Still, not telling his best friends, Leah and Nick, felt flimsy to me. "It will change how they think of me" only carries weight if we see some previous event that made their friendship falter. As it is, Simon's friends respond to his announcement pretty perfectly: for instance, Leah is upset that Simon told Abby first, but when they're sleeping over somewhere together and she's bummed about it, she tells him her feeling isn't important right now, this shouldn't be about her, it's his moment. Could a teen ever be more sensitive and articulate than that?
 
With respect to coming out to his family, there was a more interesting take, which I appreciated: other than his dad's insensitive jokes, it was almost the invasive, supportive interest and love that he was avoiding. (Nicely corroborated by Simon pulling up Alice's facebook account to stalk her boyfriend, Theo, as soon as he hears his name, right after he has come out and felt "probed" by his mom himself.) But as a reader, I had utter confidence that Simon's dad would recognize his past mistakes and support Simon wholeheartedly, which he did, and that lack of conflict diminished Simon's struggle further.
 
I would have liked to have seen Bram more "in real life." By keeping him in the background as the shy kid who doesn't participate much in the group's social scene, Albertalli hid his identity (not very well, mind you), but that means she also hid him, and missed an interesting opportunity for us to meet Bram in a different way.

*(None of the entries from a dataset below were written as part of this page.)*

Relaxed crystal structures

Li3Zn4VS8 (P-4), relaxed in r2SCAN:
{"group": "P-4", "cell": {"a": 5.475, "c": 10.636}, "sites": [["V", "1a", 0, 0, 0], ["Li", "1c", 0.5, 0.5, 0], ["Li", "2g", 0, 0.5, 0.2482], ["Zn", "2g", 0, 0.5, 0.7297], ["Zn", "1b", 0, 0, 0.5], ["Zn", "1d", 0.5, 0.5, 0.5], ["S", "4h", 0.2426, 0.2124, 0.1168], ["S", "4h", 0.2498, 0.746, 0.3751]]}

Li3Zn4NbS8 (P-4), relaxed in r2SCAN:
{"group": "P-4", "cell": {"a": 5.522, "c": 10.759}, "sites": [["Nb", "1a", 0, 0, 0], ["Li", "1c", 0.5, 0.5, 0], ["Li", "2g", 0, 0.5, 0.2552], ["Zn", "2g", 0, 0.5, 0.7244], ["Zn", "1b", 0, 0, 0.5], ["Zn", "1d", 0.5, 0.5, 0.5], ["S", "4h", 0.2519, 0.2245, 0.1234], ["S", "4h", 0.2504, 0.7476, 0.3778]]}

Li3Zn4SbS8 (P-4), relaxed in r2SCAN:
{"group": "P-4", "cell": {"a": 5.536, "c": 10.708}, "sites": [["Sb", "1a", 0, 0, 0], ["Li", "1c", 0.5, 0.5, 0], ["Li", "2g", 0, 0.5, 0.2593], ["Zn", "2g", 0, 0.5, 0.7283], ["Zn", "1b", 0, 0, 0.5], ["Zn", "1d", 0.5, 0.5, 0.5], ["S", "4h", 0.2546, 0.2383, 0.1277], ["S", "4h", 0.2534, 0.7489, 0.3776]]}

Li12CuZn16Sb4S32 (P2), no spin, relaxed in r2SCAN:
{"group": "P2", "cell": {"a": 11.074, "b": 10.773, "c": 11.048, "beta": 89.61}, "sites": [["Cu", "1a", 0, 1.0001, 0], ["Li", "1a", 0, 0.2658, 0], ["Li", "1b", 0, -0.0004, 0.5], ["Li", "1c", 0.5, 0.0009, 0], ["Li", "1d", 0.5, -0.0112, 0.5], ["Zn", "1a", 0, 0.5158, 0], ["Zn", "1b", 0, 0.4976, 0.5], ["Zn", "1c", 0.5, 0.498, 0], ["Zn", "1d", 0.5, 0.5022, 0.5], ["Sb", "2e", 0.2539, 0.0039, 0.2535], ["Sb", "2e", 0.2483, -0.0018, 0.753], ["Zn", "2e", 0.2513, 0.4981, 0.2514], ["Zn", "2e", 0.2535, 0.5067, 0.7474], ["Li", "2e", 0.2547, 0.2594, -0.0013], ["Li", "2e", 0.2537, 0.2588, 0.5007], ["Li", "2e", 0.0021, 0.7447, 0.2512], ["Li", "2e", 0.4991, 0.7397, 0.2475], ["Zn", "2e", 0.2521, 0.7332, 0.004], ["Zn", "2e", 0.2461, 0.7288, 0.4988], ["Zn", "2e", -0.0021, 0.2683, 0.2535], ["Zn", "2e", 0.5001, 0.2695, 0.2561], ["S", "2e", 0.1128, 0.1243, 0.1224], ["S", "2e", 0.6231, 0.1274, 0.1321], ["S", "2e", 0.1244, 0.1266, 0.6311], ["S", "2e", 0.6128, 0.128, 0.6205], ["S", "2e", 0.1247, 0.8741, 0.8844], ["S", "2e", 0.6281, 0.8727, 0.8781], ["S", "2e", 0.1307, 0.8723, 0.3797], ["S", "2e", 0.6342, 0.8674, 0.3736], ["S", "2e", 0.8779, 0.3818, 0.1249], ["S", "2e", 0.3784, 0.3748, 0.1271], ["S", "2e", 0.8763, 0.3741, 0.6246], ["S", "2e", 0.3754, 0.3813, 0.6249], ["S", "2e", 0.1267, 0.6237, 0.1263], ["S", "2e", 0.6256, 0.6221, 0.1206], ["S", "2e", 0.122, 0.6213, 0.6242], ["S", "2e", 0.6256, 0.6224, 0.6231]]}

Li3Zn4NbSe4S4 (P-4), relaxed in r2SCAN:
{"group": "P-4", "cell": {"a": 5.624, "c": 11.121}, "sites": [["Nb", "1a", 0, 0, 0], ["Li", "1c", 0.5, 0.5, 0], ["Li", "2g", 0, 0.5, 0.2719], ["Zn", "2g", 0, 0.5, 0.7131], ["Zn", "1b", 0, 0, 0.5], ["Zn", "1d", 0.5, 0.5, 0.5], ["Se", "4h", 0.2524, 0.2307, 0.1303], ["S", "4h", 0.2531, 0.7507, 0.3846]]}

Li3Zn4AsS8 (P-4), relaxed in r2SCAN:
{"group": "P-4", "cell": {"a": 5.502, "c": 10.515}, "sites": [["As", "1a", 0, 0, 0], ["Li", "1c", 0.5, 0.5, 0], ["Li", "2g", 0, 0.5, 0.2527], ["Zn", "2g", 0, 0.5, 0.7351], ["Zn", "1b", 0, 0, 0.5], ["Zn", "1d", 0.5, 0.5, 0.5], ["S", "4h", 0.2391, 0.2244, 0.1186], ["S", "4h", 0.2541, 0.7475, 0.3743]]}

Li3Cd2Zn2NbS8 (P-4), relaxed in r2SCAN:
{"group": "P-4", "cell": {"a": 5.683, "c": 10.938}, "sites": [["Nb", "1a", 0, 0, 0], ["Li", "1c", 0.5, 0.5, 0], ["Li", "2g", 0, 0.5, 0.2439], ["Zn", "2g", 0, 0.5, 0.7374], ["Cd", "1b", 0, 0, 0.5], ["Cd", "1d", 0.5, 0.5, 0.5], ["S", "4h", 0.2503, 0.2211, 0.1174], ["S", "4h", 0.2532, 0.7496, 0.3583]]}

Li6Zn3Ga2WS12 (P222), relaxed in r2SCAN:
{"group": "P222", "cell": {"a": 5.461, "b": 5.408, "c": 16.587}, "sites": [["W", "1a", 0, 0, 0], ["Li", "1e", 0.5, 0.5, 0], ["Li", "2s", 0, 0.5, 0.1832], ["Li", "2r", 0.5, 0, 0.1856], ["Zn", "2q", 0, 0, 0.3371], ["Ga", "2t", 0.5, 0.5, 0.3398], ["Zn", "1f", 0.5, 0, 0.5], ["Li", "1g", 0, 0.5, 0.5], ["S", "4u", 0.2302, 0.2302, 0.0785], ["S", "4u", 0.2554, 0.74, 0.259], ["S", "4u", 0.2553, 0.2494, 0.4178]]}

Li4Zn2GaNbS8 (P-42m), relaxed in r2SCAN:
{"group": "P-42m", "cell": {"a": 5.404, "c": 11.295}, "sites": [["Nb", "1a", 0, 0, 0], ["Zn", "1d", 0.5, 0.5, 0], ["Li", "4m", 0, 0.5, 0.2706], ["Zn", "1c", 0, 0, 0.5], ["Ga", "1b", 0.5, 0.5, 0.5], ["S", "4n", 0.2451, 0.2451, 0.1174], ["S", "4n", 0.2555, 0.2555, 0.6177]]}

Li3Mg2Zn2NbS8 (P-4), relaxed in SCAN:
{"group": "P-4", "cell": {"a": 5.557, "c": 11}, "sites": [["Nb", "1a", 0, 0, 0], ["Li", "1c", 0.5, 0.5, 0], ["Li", "2g", 0, 0.5, 0.2619], ["Mg", "2g", 0, 0.5, 0.728], ["Zn", "1b", 0, 0, 0.5], ["Zn", "1d", 0.5, 0.5, 0.5], ["S", "4h", 0.2425, 0.2326, 0.1196], ["S", "4h", 0.2444, 0.742, 0.3815]]}

Li2Zn5TiS8 (P-4), relaxed in r2SCAN:
{"group": "P-4", "cell": {"a": 5.44, "c": 10.797}, "sites": [["Ti", "1a", 0, 0, 0], ["Zn", "1c", 0.5, 0.5, 0], ["Li", "2g", 0, 0.5, 0.2529], ["Zn", "2g", 0, 0.5, 0.7293], ["Zn", "1b", 0, 0, 0.5], ["Zn", "1d", 0.5, 0.5, 0.5], ["S", "4h", 0.2559, 0.2336, 0.1197], ["S", "4h", 0.249, 0.7476, 0.376]]}

Li2MgZn4TiS8 (P-4), relaxed in r2SCAN:
{"group": "P-4", "cell": {"a": 5.51, "c": 10.773}, "sites": [["Ti", "1a", 0, 0, 0], ["Mg", "1c", 0.5, 0.5, 0], ["Li", "2g", 0, 0.5, 0.2567], ["Zn", "2g", 0, 0.5, 0.7263], ["Zn", "1b", 0, 0, 0.5], ["Zn", "1d", 0.5, 0.5, 0.5], ["S", "4h", 0.2481, 0.2245, 0.124], ["S", "4h", 0.251, 0.7483, 0.3776]]}

Li3Zn4NbS8 (P-4), relaxed in r2SCAN:
{"group": "P-4", "cell": {"a": 5.492, "c": 21.722}, "sites": [["Li", "1a", 0, 0, 0], ["Li", "1c", 0.5, 0.5, 0], ["Nb", "2g", 0, 0.5, 0.1299], ["Li", "2g", 0, 0.5, 0.87], ["Zn", "2e", 0, 0, 0.2669], ["Li", "2f", 0.5, 0.5, 0.2571], ["Zn", "2g", 0, 0.5, 0.3781], ["Zn", "2g", 0, 0.5, 0.6204], ["Zn", "1b", 0, 0, 0.5], ["Zn", "1d", 0.5, 0.5, 0.5], ["S", "4h", 0.24, 0.2661, 0.068], ["S", "4h", 0.2281, 0.7493, 0.1916], ["S", "4h", 0.2542, 0.2494, 0.3179], ["S", "4h", 0.2495, 0.7484, 0.4395]]}

Li3Zn4NbS8 (P2), relaxed in r2SCAN:
{"group": "P2", "cell": {"a": 5.523, "b": 10.684, "c": 5.553, "beta": 90.29}, "sites": [["Nb", "1a", 0, 0, 0], ["Li", "1b", 0, 0.4933, 0.5], ["Li", "1b", 0, 0.2325, 0.5], ["Li", "1c", 0.5, 0.751, 0], ["Zn", "1b", 0, 0.7562, 0.5], ["Zn", "1c", 0.5, 0.2517, 0], ["Zn", "1a", 0, 0.5001, 0], ["Zn", "1d", 0.5, 0.4997, 0.5], ["S", "2e", 0.2572, 0.1178, 0.2308], ["S", "2e", 0.2361, 0.8827, 0.7491], ["S", "2e", 0.2542, 0.3753, 0.7519], ["S", "2e", 0.7574, 0.6241, 0.7398]]}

For some reason it doesn't feel the same to get to know him through his e-mails--which is an interesting subtle criticism of its own, I suppose: we should have been able to feel close to Bram (as Blue) through those online interactions. Maybe some readers did, and I'm odd man out on that one.
 
In sum: This novel was lighthearted, quick, and fun. It just wasn't earth-shattering. Maybe that's a great sign: we're getting progressive enough as a society that this story doesn't feel like an "important" LGBT novel, it feels like a slim story of a healthy teen's life and first love.